### WHAT YOU NEED TO DO
**a.** According to the section on the GoShimmer protocol, which module provides a list of nodes actively using the network?
**b.** Decide whether each of these statements agrees with the section on the GoShimmer protocol, answering yes or no and quoting the deciding words: (i) Nodes in the overlay network differ in the roles they have. (ii) The objects that contain the information propagated through the network layer are called messages. (iii) The number of messages that the network can process is unlimited.

### TEXT SHOWN
■ ■ ■ ■ ■
Skip to main content

Components of the Protocol

This section provides a high-level description of the interaction between components of the currently implemented GoShimmer protocol. The protocol can be divided into three main elements: a P2P overlay network, an immutable data structure, and a consensus mechanism. We abstract these three elements into layers, where—similarly to other architectures—upper layers build on the functionality provided by the layers below them. The definition of the different layers is merely about the convenience of creating a clear separation of concerns.

Components of the Protocol

Network Layer#

The network is maintained by the network layer modules, which can be characterized as a pure P2P overlay network, meaning that it is a system that runs on top of another network (e.g., the internet), and where all nodes have the same roles and perform the same actions (in contrast to client-server systems). GoShimmer's Network Layer consists of three basic modules: the peer discovery module (which provides a list of nodes actively using the network), and the neighbor selection module (also known as autopeering), which actually selects peers. Finally, the P2P Communication manages a node's neighbors, either selected via autopeering or manual peering.

Communication Layer#

The communication layer concerns the information propagated through the network layer, which is contained in objects called messages. This layer forms a DAG with messages as vertices called the Tangle: a replicated, shared and distributed data structure that emerges—through a combination of deterministic rules, cooperation, and (either direct or virtual) voting—as FPC and approval weight based finality. Since nodes have finite capabilities, the number of messages that the network can process is limited. Thus, the network might become overloaded, either simply because of honest heavy usage or because of malicious (spam) attacks. To protect the network from halting or even from getting inconsistent, the rate control (currently a static PoW) and congestion control modules control when and how many messages can be gossiped.
■ ■ ■ ■ ■
### SOURCE DATA
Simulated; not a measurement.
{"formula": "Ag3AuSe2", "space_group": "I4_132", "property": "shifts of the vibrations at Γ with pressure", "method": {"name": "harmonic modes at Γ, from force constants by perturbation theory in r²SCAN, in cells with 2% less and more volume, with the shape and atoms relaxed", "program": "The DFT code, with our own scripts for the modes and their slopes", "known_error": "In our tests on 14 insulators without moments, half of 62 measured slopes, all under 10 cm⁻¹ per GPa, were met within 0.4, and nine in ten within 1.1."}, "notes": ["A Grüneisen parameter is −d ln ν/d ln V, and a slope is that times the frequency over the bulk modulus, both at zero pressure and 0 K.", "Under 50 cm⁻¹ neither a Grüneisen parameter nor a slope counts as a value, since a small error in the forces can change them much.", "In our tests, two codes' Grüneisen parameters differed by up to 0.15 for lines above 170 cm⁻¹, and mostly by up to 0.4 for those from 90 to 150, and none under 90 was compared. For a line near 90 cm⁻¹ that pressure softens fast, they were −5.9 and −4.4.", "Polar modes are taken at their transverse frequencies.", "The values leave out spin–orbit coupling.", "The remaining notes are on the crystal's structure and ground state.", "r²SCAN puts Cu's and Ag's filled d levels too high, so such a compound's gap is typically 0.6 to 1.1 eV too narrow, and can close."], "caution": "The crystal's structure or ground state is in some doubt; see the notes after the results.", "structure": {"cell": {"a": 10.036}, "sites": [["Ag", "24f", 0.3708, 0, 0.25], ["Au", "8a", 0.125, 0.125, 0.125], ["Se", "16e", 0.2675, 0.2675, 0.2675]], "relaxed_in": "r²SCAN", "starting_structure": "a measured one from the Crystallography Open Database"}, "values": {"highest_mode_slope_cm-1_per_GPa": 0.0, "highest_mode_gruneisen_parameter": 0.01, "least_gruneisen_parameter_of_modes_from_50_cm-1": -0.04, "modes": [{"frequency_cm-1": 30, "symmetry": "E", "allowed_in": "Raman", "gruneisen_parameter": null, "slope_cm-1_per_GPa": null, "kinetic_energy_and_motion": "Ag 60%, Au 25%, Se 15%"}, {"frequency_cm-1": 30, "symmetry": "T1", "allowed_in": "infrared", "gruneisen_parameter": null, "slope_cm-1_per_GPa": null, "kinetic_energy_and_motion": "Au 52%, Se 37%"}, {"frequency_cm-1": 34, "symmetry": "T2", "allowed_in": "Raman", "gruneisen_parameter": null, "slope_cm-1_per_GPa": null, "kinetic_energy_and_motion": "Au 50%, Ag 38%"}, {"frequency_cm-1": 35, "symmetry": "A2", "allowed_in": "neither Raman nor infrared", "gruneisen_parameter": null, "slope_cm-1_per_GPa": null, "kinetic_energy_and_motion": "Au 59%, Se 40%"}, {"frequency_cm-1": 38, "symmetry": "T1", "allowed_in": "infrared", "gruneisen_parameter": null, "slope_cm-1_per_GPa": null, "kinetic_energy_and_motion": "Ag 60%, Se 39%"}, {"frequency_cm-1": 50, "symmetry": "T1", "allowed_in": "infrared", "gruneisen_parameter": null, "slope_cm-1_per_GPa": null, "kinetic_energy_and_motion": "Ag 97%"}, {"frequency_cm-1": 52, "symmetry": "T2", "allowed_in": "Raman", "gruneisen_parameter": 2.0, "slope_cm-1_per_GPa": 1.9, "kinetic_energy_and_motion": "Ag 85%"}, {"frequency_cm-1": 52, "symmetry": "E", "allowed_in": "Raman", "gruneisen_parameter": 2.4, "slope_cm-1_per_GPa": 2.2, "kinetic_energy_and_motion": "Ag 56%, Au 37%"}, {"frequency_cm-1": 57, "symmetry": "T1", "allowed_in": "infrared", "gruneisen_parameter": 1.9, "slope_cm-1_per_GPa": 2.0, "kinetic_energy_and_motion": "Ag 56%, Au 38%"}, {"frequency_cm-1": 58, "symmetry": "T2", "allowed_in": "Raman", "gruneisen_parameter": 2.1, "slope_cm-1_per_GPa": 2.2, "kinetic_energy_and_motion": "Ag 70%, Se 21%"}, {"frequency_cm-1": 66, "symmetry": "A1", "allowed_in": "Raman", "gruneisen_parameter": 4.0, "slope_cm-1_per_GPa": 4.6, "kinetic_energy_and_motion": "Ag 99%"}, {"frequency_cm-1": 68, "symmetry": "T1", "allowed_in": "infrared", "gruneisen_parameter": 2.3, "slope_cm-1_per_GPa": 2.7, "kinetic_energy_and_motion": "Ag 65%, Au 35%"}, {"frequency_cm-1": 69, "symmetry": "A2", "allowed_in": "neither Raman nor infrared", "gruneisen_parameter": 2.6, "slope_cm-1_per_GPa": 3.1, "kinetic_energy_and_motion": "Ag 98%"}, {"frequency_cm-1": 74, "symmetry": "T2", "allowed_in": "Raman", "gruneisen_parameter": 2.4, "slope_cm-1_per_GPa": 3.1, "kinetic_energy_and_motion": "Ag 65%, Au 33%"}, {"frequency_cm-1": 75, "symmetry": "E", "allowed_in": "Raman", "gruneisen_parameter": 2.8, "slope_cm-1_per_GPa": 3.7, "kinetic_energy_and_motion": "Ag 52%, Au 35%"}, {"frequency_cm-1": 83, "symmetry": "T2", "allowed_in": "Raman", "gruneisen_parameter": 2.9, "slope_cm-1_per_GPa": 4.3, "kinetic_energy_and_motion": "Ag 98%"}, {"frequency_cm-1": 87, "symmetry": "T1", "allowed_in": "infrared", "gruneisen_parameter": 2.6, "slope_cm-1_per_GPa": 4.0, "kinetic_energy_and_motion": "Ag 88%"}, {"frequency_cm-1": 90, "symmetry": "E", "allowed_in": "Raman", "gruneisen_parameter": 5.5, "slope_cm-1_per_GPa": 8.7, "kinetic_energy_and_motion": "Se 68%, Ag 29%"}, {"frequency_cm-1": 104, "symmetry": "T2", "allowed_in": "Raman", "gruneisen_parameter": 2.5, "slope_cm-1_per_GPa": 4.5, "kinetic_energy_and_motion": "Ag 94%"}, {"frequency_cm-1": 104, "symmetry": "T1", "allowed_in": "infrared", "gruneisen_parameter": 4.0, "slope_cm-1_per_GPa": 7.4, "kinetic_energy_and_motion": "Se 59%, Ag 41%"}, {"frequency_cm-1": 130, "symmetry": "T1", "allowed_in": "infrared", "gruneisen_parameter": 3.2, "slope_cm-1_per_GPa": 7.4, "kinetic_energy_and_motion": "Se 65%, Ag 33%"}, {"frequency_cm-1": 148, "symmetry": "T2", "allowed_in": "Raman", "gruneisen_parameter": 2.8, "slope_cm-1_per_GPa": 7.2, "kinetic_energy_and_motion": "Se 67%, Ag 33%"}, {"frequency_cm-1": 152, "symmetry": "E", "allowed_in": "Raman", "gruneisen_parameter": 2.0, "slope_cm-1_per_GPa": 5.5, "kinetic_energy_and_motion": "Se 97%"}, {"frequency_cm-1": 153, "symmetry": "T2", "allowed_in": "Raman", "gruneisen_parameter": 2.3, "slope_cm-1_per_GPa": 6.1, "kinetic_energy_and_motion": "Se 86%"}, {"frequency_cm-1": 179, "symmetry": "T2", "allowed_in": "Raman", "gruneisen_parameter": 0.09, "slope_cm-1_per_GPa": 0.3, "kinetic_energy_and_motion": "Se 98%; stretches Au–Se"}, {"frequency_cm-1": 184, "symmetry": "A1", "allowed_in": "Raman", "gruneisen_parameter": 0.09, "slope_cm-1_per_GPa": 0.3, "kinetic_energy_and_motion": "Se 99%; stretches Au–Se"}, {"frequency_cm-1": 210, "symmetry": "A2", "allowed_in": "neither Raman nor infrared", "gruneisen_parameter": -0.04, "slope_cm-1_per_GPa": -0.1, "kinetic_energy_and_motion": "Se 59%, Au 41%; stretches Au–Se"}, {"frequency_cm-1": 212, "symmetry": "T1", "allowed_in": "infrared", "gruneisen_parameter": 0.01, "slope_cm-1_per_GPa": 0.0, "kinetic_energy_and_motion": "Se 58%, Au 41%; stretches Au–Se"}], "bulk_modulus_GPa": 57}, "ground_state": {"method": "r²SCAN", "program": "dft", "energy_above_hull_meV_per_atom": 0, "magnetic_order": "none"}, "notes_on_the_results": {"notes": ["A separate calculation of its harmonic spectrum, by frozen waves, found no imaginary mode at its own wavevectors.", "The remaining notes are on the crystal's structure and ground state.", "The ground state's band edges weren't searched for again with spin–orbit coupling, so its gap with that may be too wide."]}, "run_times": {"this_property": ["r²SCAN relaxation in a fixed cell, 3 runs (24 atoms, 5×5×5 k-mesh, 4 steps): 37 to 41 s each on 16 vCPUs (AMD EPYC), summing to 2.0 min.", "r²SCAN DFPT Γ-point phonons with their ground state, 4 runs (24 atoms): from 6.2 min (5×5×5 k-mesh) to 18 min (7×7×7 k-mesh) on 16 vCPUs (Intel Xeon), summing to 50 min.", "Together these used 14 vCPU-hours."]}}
■ ■ ■ ■ ■
### ANSWER LIST
**a.** The peer discovery module.

**b.** (i) No: "all nodes have the same roles and perform the same actions". (ii) Yes: "which is contained in objects called messages". (iii) No: "the number of messages that the network can process is limited".